(Task brief): Could you set down exactly the lines of the data below, starting at the one that holds "0.772 0.228 0.5" and ending at the one that holds "Shear modulus (GPa): PBEsol gives 44, MACE-MPA-0", both included, and only those?

(Material shown):
Start of Block

Cubic TiOsGa2 from first principles

This crystal was modelled from TiOsAl2 (F-43m) by replacing Al by Ga.

The geometry is from r2SCAN (VASP, 450 eV cutoff) under symmetry constraints. Single-point runs followed with PBEsol+SOC (VASP). Values from PBEsol (Quantum ESPRESSO) and the machine-learned potential SevenNet-l3i5 follow a separate relaxation.

Computing times, on virtual CPUs of a shared Intel Xeon server
Method | k-points | One run
r2SCAN (VASP) | 11×11×11 | not given
r2SCAN (GPAW) | 11×11×11 | 1.8 min on 2 CPUs
PBEsol (Quantum ESPRESSO) | 11×11×11 | not given
PBEsol+SOC (VASP) | 11×11×11 | not given
LAK (VASP) | 11×11×11 | not given
HSE06 (VASP) | 10×10×10 | not given
SevenNet-l3i5 | n/a | under 1 s on 1 CPU
PBEsol+DMFT (w2dynamics) | 18×18×18 | not given
One run is the wall time to compute the 4-atom cell from scratch, at fixed geometry with those k-points, plus any analysis of its bands, orbitals and charges, which differs between methods. HSE06 (VASP) takes its exact exchange from every second k-point along each axis. DMFT's k-points and times are for primitive cells, which can have fewer atoms, and one run covers its bands and all the iterations of its loop.

A machine-learned potential finds that this structure, once disturbed, distorts and gains at least 140 meV per atom. The Fermi velocity is from interpolated bands, which at times puts it 10 to 20% too low. The density of states is a broadened average over interpolated bands, and can be 20% or more from the value at the Fermi level itself.

Property | r2SCAN | PBEsol | PBEsol+SOC | SevenNet-l3i5
Formation energy (eV/atom) | −0.256 | −0.215 | n/a | −0.164
Volume per atom (Å³) | 14.54 | 14.39 | n/a | 14.72
Density of states at E_F (states/eV per atom) | 0.13 | 0.17 | 0.18 | n/a
Highest phonon at Γ (cm⁻¹) | n/a | n/a | n/a | 228
Mean Fermi velocity (10⁵ m/s) | n/a | 2.8 | 2.4 | n/a

It has no band gap in r2SCAN. It has none in HSE06 either. Dynamical mean-field theory (PBEsol+DMFT in w2dynamics; U = 3.7 eV and J = 0.57 eV on Ti d) describes the paramagnet at 600 K. Such results depend on U and J. The paramagnet is a Fermi liquid. It has a mass enhancement of 1.1 and no large unscreened d moment.

At 0 K, BEEF-vdW in the program VASP finds no imaginary vibration at the zone centre, though SevenNet-l3i5 finds it unstable against strain.

The crystal is cubic (F-43m). Its primitive cell in fractional coordinates:
a, b, c = 4.349, 4.349, 4.349 Å; α, β, γ = 60°, 60°, 60°
Ga 0.5 0.5 0.5
Ga 0.25 0.25 0.25
Ti 0 0 0
Os 0.75 0.75 0.75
Crystal record: Hf3W2C2N3 (R3m)

This crystal was derived from Hf3Cr2C2N3 (R3m; itself made from HfN by substitution) by replacing Cr by W.

PBEsol: plane-wave DFT (our DFT code), gave the structure
HSE06: hybrid DFT (our DFT code), at the PBEsol geometry
MACE-MPA-0: machine-learned potential, relaxed for itself

Computing times, on virtual CPUs of a shared AMD EPYC server
Method | k-points | One run
PBEsol (our DFT code) | 12×12×12 | 2.5 min on 1 CPU
r2SCAN (VASP) | 12×12×12 | not given
MS-B86bl (VASP) | 12×12×12 | not given
HSE06 (our DFT code) | 11×11×11 | 71 s on 16 CPUs
MACE-MPA-0 | n/a | under 1 s on 1 CPU
One run is the wall time to compute the 10-atom cell from scratch, at fixed geometry with those k-points, plus any analysis of its bands, orbitals and charges, which differs between methods.

A machine-learned potential finds that this structure, once disturbed, distorts and gains at least 12 meV per atom. The formation energy's elemental references include diamond-cubic C. HSE06 tends to make a metal's bands too wide and its moments too large, so a GGA is often nearer to measurement. The density of states is a broadened average over interpolated bands, and can be 20% or more from the value at the Fermi level itself.

The crystal is trigonal (R3m). Its primitive cell in fractional coordinates:
a, b, c = 3.194, 3.194, 12.714 Å; α, β, γ = 90°, 97.22°, 120°
C 0.7967 0.8984 0.6951
C 0.1987 0.0993 0.298
N 0.6061 0.3031 0.9092
N 0.9897 0.4949 0.4846
N 0.4071 0.7035 0.1106
W 0.5894 0.7947 0.3841
W 0.8104 0.4052 0.2156
Hf 0.0054 0.0027 0.0081
Hf 0.2001 0.6 0.8001
Hf 0.3964 0.1982 0.5946

At 0 K, MACE-MPA-0 finds it unstable, with imaginary vibration in a supercell of 40 atoms (down to 39i cm⁻¹).

Formation energy (eV/atom): PBEsol gives −0.922, MACE-MPA-0 gives −0.994
Volume per atom (Å³): PBEsol gives 11.11, MACE-MPA-0 gives 11.30
Bulk modulus (GPa): MACE-MPA-0 gives 276
Density of states at E_F (states/eV per atom): PBEsol gives 0.41, HSE06 gives 0.31

It has no band gap in PBEsol, and the states at the Fermi level are mainly W d and Hf d. It has none in HSE06 either.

Pd4P (I41/a)

The starting structure is a calculated one from the Alexandria database (agm003298027).

How was it computed?
r2SCAN: meta-GGA DFT (our DFT code), gave the structure
HSE06: hybrid DFT (our DFT code), at the r2SCAN geometry
PBEsol: plane-wave DFT (our DFT code), relaxed for itself
MACE-MPA-0: machine-learned potential, relaxed for itself

Computing times, on virtual CPUs of a shared AMD EPYC server
Method | k-points | One run
r2SCAN (our DFT code) | 7×7×7 | 83 s on 1 CPU
r2SCAN (VASP) | 7×7×7 | not given
PBEsol (our DFT code) | 7×7×7 | 51 s on 1 CPU
v2-sregTM (VASP) | 7×7×7 | not given
r2SCAN+rVV10 (our DFT code) | 7×7×7 | 63 s on 1 CPU
HSE06 (our DFT code) | 7×7×7 | 2.1 min on 8 CPUs
MACE-MPA-0 | n/a | under 1 s on 1 CPU
One run is the wall time to compute the 10-atom cell from scratch, at fixed geometry with those k-points, plus any analysis of its bands, orbitals and charges, which differs between methods.

The formation energy's elemental references include orthorhombic P. HSE06 tends to make a metal's bands too wide and its moments too large, so a GGA is often nearer to measurement. The density of states is a broadened average over interpolated bands, and can be 20% or more from the value at the Fermi level itself.

Where are the atoms?
The crystal is tetragonal (I41/a). Its primitive cell in extended XYZ format, in Å:
10
Lattice="-5.144 0 0 0 5.144 0 2.572 -2.572 -5.5997" pbc="T T T"
P -2.572 0 -2.8
P 0 0 0
Pd -1.747 3.878 -0.876
Pd -0.825 1.266 -1.924
Pd -1.306 3.397 -3.676
Pd 1.306 -0.825 -4.723
Pd -3.397 1.266 -0.876
Pd 0.825 3.878 -1.924
Pd 1.306 1.747 -3.676
Pd -1.306 0.825 -4.723

What does the calculation predict?
Formation energy (eV/atom): r2SCAN gives −0.419, PBEsol gives −0.431, MACE-MPA-0 gives −0.390
Volume per atom (Å³): r2SCAN gives 14.82, PBEsol gives 14.45, MACE-MPA-0 gives 15.22
Bulk modulus (GPa): PBEsol gives 185, MACE-MPA-0 gives 144
Density of states at E_F (states/eV per atom): r2SCAN gives 0.39, HSE06 gives 0.31, PBEsol gives 0.41
Shear modulus (GPa): PBEsol gives 45, MACE-MPA-0 gives 36
Debye temperature from elasticity (K): PBEsol gives 287, MACE-MPA-0 gives 256
Highest phonon at Γ (cm⁻¹): PBEsol gives 352, MACE-MPA-0 gives 313

It has no band gap in r2SCAN. It has none in HSE06 either.

What is known of its stability?
At 0 K, PBEsol finds no imaginary vibration at the zone centre.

Computed properties of Mo6IrAl (P4/mmm)

This crystal was derived from Mo6IrPt (P4/mmm; itself made from Mo3Pt by substitution) by replacing Pt by Al.

The geometry is from r2SCAN (our DFT code, 500 eV cutoff) under symmetry constraints. Values from PBEsol (our DFT code) and the machine-learned potential PET-MAD-S 1.6 follow a separate relaxation.

Computing times, on virtual CPUs of a shared AMD EPYC server
Method | k-points | One run
r2SCAN (our DFT code) | 10×10×5 | 65 s on 1 CPU
PBEsol (our DFT code) | 10×10×5 | 41 s on 1 CPU
rMS-RPBEl (VASP) | 10×10×5 | not given
SCAN (VASP) | 10×10×5 | not given
PET-MAD-S 1.6 | n/a | under 1 s on 1 CPU
One run is the wall time to compute the 8-atom cell from scratch, at fixed geometry with those k-points, plus any analysis of its bands, orbitals and charges, which differs between methods.

The cell's proportions changed by 26% as it relaxed. The density of states is a broadened average over interpolated bands, and can be 20% or more from the value at the Fermi level itself.

data_Mo6IrAl
_symmetry_space_group_name_H-M 'P4/mmm'
_symmetry_Int_Tables_number 123
_cell_length_a 4.26
_cell_length_b 4.26
_cell_length_c 6.723
_cell_angle_alpha 90
_cell_angle_beta 90
_cell_angle_gamma 90
loop_
_atom_site_label
_atom_site_fract_x
_atom_site_fract_y
_atom_site_fract_z
Mo1 0.5 0.5 0
Mo2 0 0.5 0.2492
Mo3 0.5 0.5 0.5
Ir1 0 0 0.5
Al1 0 0 0

At 0 K, PBEsol finds an imaginary vibration in a supercell of 144 atoms, which may only come from too few k-points, though PBEsol in the program VASP finds no imaginary vibration at the zone centre.

Property | Method and value
Formation energy (eV/atom) | r2SCAN gives −0.037, PBEsol gives −0.032, PET-MAD-S 1.6 gives −0.053
Volume per atom (Å³) | r2SCAN gives 15.25, PBEsol gives 14.99, PET-MAD-S 1.6 gives 15.20
Bulk modulus (GPa) | PBEsol gives 266, PET-MAD-S 1.6 gives 203
Density of states at E_F (states/eV per atom) | r2SCAN gives 0.78, PBEsol gives 0.80
Shear modulus (GPa) | PBEsol gives 86, PET-MAD-S 1.6 gives 70
Debye temperature from elasticity (K) | PBEsol gives 380, PET-MAD-S 1.6 gives 342

It has no band gap in r2SCAN, and the states at the Fermi level are mainly Mo d.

Crystal record: Hf2PtAu (P21/m)

The starting structure is a guess, made by putting other elements into another crystal's structure, and relaxing or resizing it with learned potentials.

r2SCAN: meta-GGA DFT (our DFT code), gave the structure
HSE06: hybrid DFT (our DFT code), at the r2SCAN geometry
PBEsol: plane-wave DFT (our DFT code), relaxed for itself
PET-OMAD-S: machine-learned potential, relaxed for itself

Computing times, on virtual CPUs of a shared Intel Xeon server
Method | k-points | One run
r2SCAN (our DFT code) | 7×8×6 | 2.3 min on 2 CPUs
r2SCAN (GPAW) | 7×8×6 | not given
PBEsol (our DFT code) | 7×8×6 | 3.1 min on 1 CPU
r2SCAN-L (VASP) | 7×8×6 | not given
r2SCAN+SOC (our DFT code) | 7×8×6 | 3.8 min on 4 CPUs
HSE06 (our DFT code) | 7×8×6 | 2.1 min on 12 CPUs
PET-OMAD-S | n/a | under 1 s on 1 CPU
One run is the wall time to compute the 8-atom cell from scratch, at fixed geometry with those k-points, plus any analysis of its bands, orbitals and charges, which differs between methods.

HSE06 tends to make a metal's bands too wide and its moments too large, so a GGA is often nearer to measurement. The density of states is a broadened average over interpolated bands, and can be 20% or more from the value at the Fermi level itself.

data_Hf2PtAu
_symmetry_space_group_name_H-M 'P21/m'
_symmetry_Int_Tables_number 11
_cell_length_a 5.505
_cell_length_b 4.319
_cell_length_c 6.883
_cell_angle_alpha 90
_cell_angle_beta 109.45
_cell_angle_gamma 90
loop_
_atom_site_label
_atom_site_fract_x
_atom_site_fract_y
_atom_site_fract_z
Hf1 0.206 0.75 0.4322
Hf2 0.7756 0.25 0.0782
Pt1 0.322 0.25 0.7042
Au1 0.3131 0.25 0.2069

At 0 K, PBEsol finds no imaginary vibration at the zone centre, though PET-OMAD-S finds it unstable, with imaginary vibration in a supercell of 64 atoms (down to 38i cm⁻¹).

Property | r2SCAN | HSE06 | PBEsol | PET-OMAD-S
Formation energy (eV/atom) | −0.879 | n/a | −0.812 | −0.838
Volume per atom (Å³) | 19.29 | n/a | 18.89 | 18.83
Bulk modulus (GPa) | n/a | n/a | 173 | 163
Density of states at E_F (states/eV per atom) | 0.55 | 0.44 | 0.56 | n/a
Shear modulus (GPa) | n/a | n/a | 50 | 56
Debye temperature from elasticity (K) | n/a | n/a | 219 | 232
Highest phonon at Γ (cm⁻¹) | n/a | n/a | 160 | 154

It has no band gap in r2SCAN. It has none in HSE06 either.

CaPd4P2 (P42/mnm)

The starting structure is a calculated one from the Alexandria database (agm005960516).

r2SCAN: meta-GGA DFT (our DFT code), gave the structure
HSE06: hybrid DFT (our DFT code), at the r2SCAN geometry
PBEsol: plane-wave DFT (our DFT code), relaxed for itself
MACE-MPA-0: machine-learned potential, relaxed for itself

Computing times, on virtual CPUs of a shared AMD EPYC server
Method | k-points | One run
r2SCAN (our DFT code) | 4×4×9 | 78 s on 1 CPU
r2SCAN (VASP) | 4×4×9 | not given
PBEsol (our DFT code) | 4×4×9 | 54 s on 1 CPU
r2SCAN+D3(BJ) (our DFT code) | 4×4×9 | 41 s on 1 CPU
r2SCAN-L (VASP) | 4×4×9 | not given
HSE06 (our DFT code) | 4×4×9 | 46 s on 8 CPUs
HISS (our DFT code) | 4×4×9 | 48 s on 8 CPUs
MACE-MPA-0 | n/a | under 1 s on 1 CPU
One run is the wall time to compute the 14-atom cell from scratch, at fixed geometry with those k-points, plus any analysis of its bands, orbitals and charges, which differs between methods.

The formation energy's elemental references include orthorhombic P. HSE06 tends to make a metal's bands too wide and its moments too large, so a GGA is often nearer to measurement. The density of states is a broadened average over interpolated bands, and can be 20% or more from the value at the Fermi level itself.

The crystal is tetragonal (P42/mnm). Its primitive cell in POSCAR format:
CaPd4P2
1.0
7.7928 0 0
0 7.7928 0
0 0 3.7012
P Ca Pd
4 2 8
Direct
0.272 0.272 0
0.728 0.728 0
0.228 0.772 0.5
0.772 0.228 0.5
0 0 0
0.5 0.5 0.5
0.1779 0.5747 0
0.8221 0.4253 0
0.9253 0.6779 0.5
0.0747 0.3221 0.5
0.6779 0.9253 0.5
0.3221 0.0747 0.5
0.4253 0.8221 0
0.5747 0.1779 0

At 0 K, PBEsol finds no imaginary vibration at the zone centre.

Formation energy (eV/atom): r2SCAN gives −0.791, PBEsol gives −0.800, MACE-MPA-0 gives −0.744
Volume per atom (Å³): r2SCAN gives 16.05, PBEsol gives 15.66, MACE-MPA-0 gives 16.19
Bulk modulus (GPa): PBEsol gives 153, MACE-MPA-0 gives 117
Density of states within 0.4 eV of E_F (states/eV per atom): r2SCAN gives 0.50, HSE06 gives 0.41, PBEsol gives 0.50
Shear modulus (GPa): PBEsol gives 44, MACE-MPA-0 gives 34
Debye temperature from elasticity (K): PBEsol gives 314, MACE-MPA-0 gives 278
Highest phonon at Γ (cm⁻¹): PBEsol gives 326, MACE-MPA-0 gives 290

It has no band gap in r2SCAN. It has none in HSE06 or HISS either.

Trigonal SrPb2As2 from first principles

This crystal was modelled from SrCa2As2 (P-3m1) by replacing Ca by Pb.

How was it computed?
Structure relaxed by r2SCAN in our DFT code. Also run on that structure: RPA@r2SCAN (VASP). Relaxed separately: PBEsol (our DFT code).

Computing times, on virtual CPUs of a shared AMD EPYC server
Method | k-points | One run
r2SCAN (our DFT code) | 9×9×5 | 59 s on 1 CPU
r2SCAN (VASP) | 9×9×5 | not given
PBEsol (our DFT code) | 9×9×5 | 29 s on 1 CPU
r2SCAN+D3(BJ) (VASP) | 9×9×5 | not given
HSE06 (VASP) | 5×5×3 | not given
PBE0 (VASP) | 5×5×3 | not given
RPA@r2SCAN (VASP) | n/a | not given
One run is the wall time to compute the 5-atom cell from scratch, at fixed geometry with those k-points, plus any analysis of its bands, orbitals and charges, which differs between methods. Semilocal runs correct the energies, forces and stresses of PBE0 (VASP) for a coarse k-mesh, and a single run's time leaves them out. The RPA's time for a cell covers about twenty starts of its program, on the primitive cell and several k-meshes, which count as one run.

Spin-orbit coupling is left out of the properties listed below, though the crystal holds Pb. The RPA's numerical error is about 5 meV per atom in a crystal with a clear gap and 15 in one without, or at times three times that, so it doesn't resolve smaller differences.

Where are the atoms?
The crystal is trigonal (P-3m1). Its primitive cell in POSCAR format:
SrPb2As2
1.0
5.1383 0 0
-2.5691 4.4499 0
0 0 6.8245
Pb As Sr
2 2 1
Direct
0.3333 0.6667 0.3379
0.6667 0.3333 0.6621
0.3333 0.6667 0.7646
0.6667 0.3333 0.2354
0 0 0

What does the calculation predict?
Property | r2SCAN | PBEsol | RPA@r2SCAN
Band gap (eV) | 0.39 | 0.08 | n/a
Formation energy (eV/atom) | −0.507 | −0.379 | −0.409
Volume per atom (Å³) | 31.21 | 29.92 | n/a
Bulk modulus (GPa) | 39 | 41 | n/a
Harmonic-mean electron mass (m_e) | 0.294 | n/a | n/a

In r2SCAN the gap is indirect; the valence edge is mainly As p and Pb s. PBE0 typically makes a semiconductor's gap 0.5 eV too wide. The hybrid PBE0 in the program VASP disagrees on the band gap, giving 1.10 eV. The machine-learned potential SevenNet-0 has no result, as its cell changes shape by over a third as it relaxes. The cohesive energies that follow leave out zero-point motion and spin-orbit coupling. Auxiliary-field quantum Monte Carlo (AFQMC, in our DFT code with VASP) gives a cohesive energy of 3.17 ± 0.15 eV/atom at the r2SCAN geometry, while PBEsol gives 3.44, r2SCAN gives 3.13, Hartree-Fock gives 1.20 and the RPA on Hartree-Fock's orbitals gives 2.75.

What is known of its stability?
At 0 K, PBEsol finds no imaginary vibration at the zone centre.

Monoclinic Mg6HfZr2In3 from first principles

This crystal was built from Mg2HfIn (P4/mmm) by replacing 66.7% of the Hf by Zr in an ordered pattern.

How was it computed?
The geometry is from r2SCAN (500 eV cutoff) under symmetry constraints. Values from the hybrid HSE06, PBEsol and the machine-learned potential SevenNet-0 follow a separate relaxation.

Computing times, on virtual CPUs of a shared Intel Xeon server
Method | k-points | One run
r2SCAN | 6×6×4 | 4 min on 1 CPU
PBEsol | 6×6×4 | 2.4 min on 1 CPU
HSE06 | 6×6×4 | 2.7 min on 8 CPUs
SevenNet-0 | n/a | under 1 s on 1 CPU
One run is the wall time to compute the 12-atom cell from scratch, at fixed geometry with those k-points, plus any analysis of its bands, orbitals and charges, which differs between methods.

HSE06 tends to make a metal's bands too wide and its moments too large, so a GGA is often nearer to measurement. The density of states is a broadened average over interpolated bands, and can be 20% or more from the value at the Fermi level itself.

What does the calculation predict?
Property | r2SCAN | HSE06 | PBEsol | SevenNet-0
Formation energy (eV/atom) | −0.223 | −0.209 | −0.193 | −0.089
Volume per atom (Å³) | 21.28 | 21.29 | 20.83 | 21.67
Bulk modulus (GPa) | n/a | n/a | 72 | 67
Density of states within 0.4 eV of E_F (states/eV per atom) | 0.43 | 0.37 | 0.46 | n/a
Shear modulus (GPa) | n/a | n/a | 47 | 19
Debye temperature from elasticity (K) | n/a | n/a | 345 | 224

It has no band gap in r2SCAN, and the states at the Fermi level are mainly Zr d and Hf d. It has none in HSE06 either.

What is known of its stability?
At 0 K, r2SCAN finds no imaginary vibration at the zone centre.

Where are the atoms?
data_Mg6HfZr2In3
_symmetry_space_group_name_H-M 'C2/m'
_symmetry_Int_Tables_number 12
_cell_length_a 10.922
_cell_length_b 6.14
_cell_length_c 7.62
_cell_angle_alpha 90
_cell_angle_beta 92.07
_cell_angle_gamma 90
loop_
_atom_site_label
_atom_site_fract_x
_atom_site_fract_y
_atom_site_fract_z
Mg1 0.0831 0.2499 0.1671
Mg2 0.25 0.25 0.5
In1 0 0.5 0.5
In2 0.1662 0 0.832
Zr1 0.333 0 0.166
Hf1 0 0 0.5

End of Block

(Response area):
0.772 0.228 0.5
0 0 0
0.5 0.5 0.5
0.1779 0.5747 0
0.8221 0.4253 0
0.9253 0.6779 0.5
0.0747 0.3221 0.5
0.6779 0.9253 0.5
0.3221 0.0747 0.5
0.4253 0.8221 0
0.5747 0.1779 0

At 0 K, PBEsol finds no imaginary vibration at the zone centre.

Formation energy (eV/atom): r2SCAN gives −0.791, PBEsol gives −0.800, MACE-MPA-0 gives −0.744
Volume per atom (Å³): r2SCAN gives 16.05, PBEsol gives 15.66, MACE-MPA-0 gives 16.19
Bulk modulus (GPa): PBEsol gives 153, MACE-MPA-0 gives 117
Density of states within 0.4 eV of E_F (states/eV per atom): r2SCAN gives 0.50, HSE06 gives 0.41, PBEsol gives 0.50
Shear modulus (GPa): PBEsol gives 44, MACE-MPA-0 gives 34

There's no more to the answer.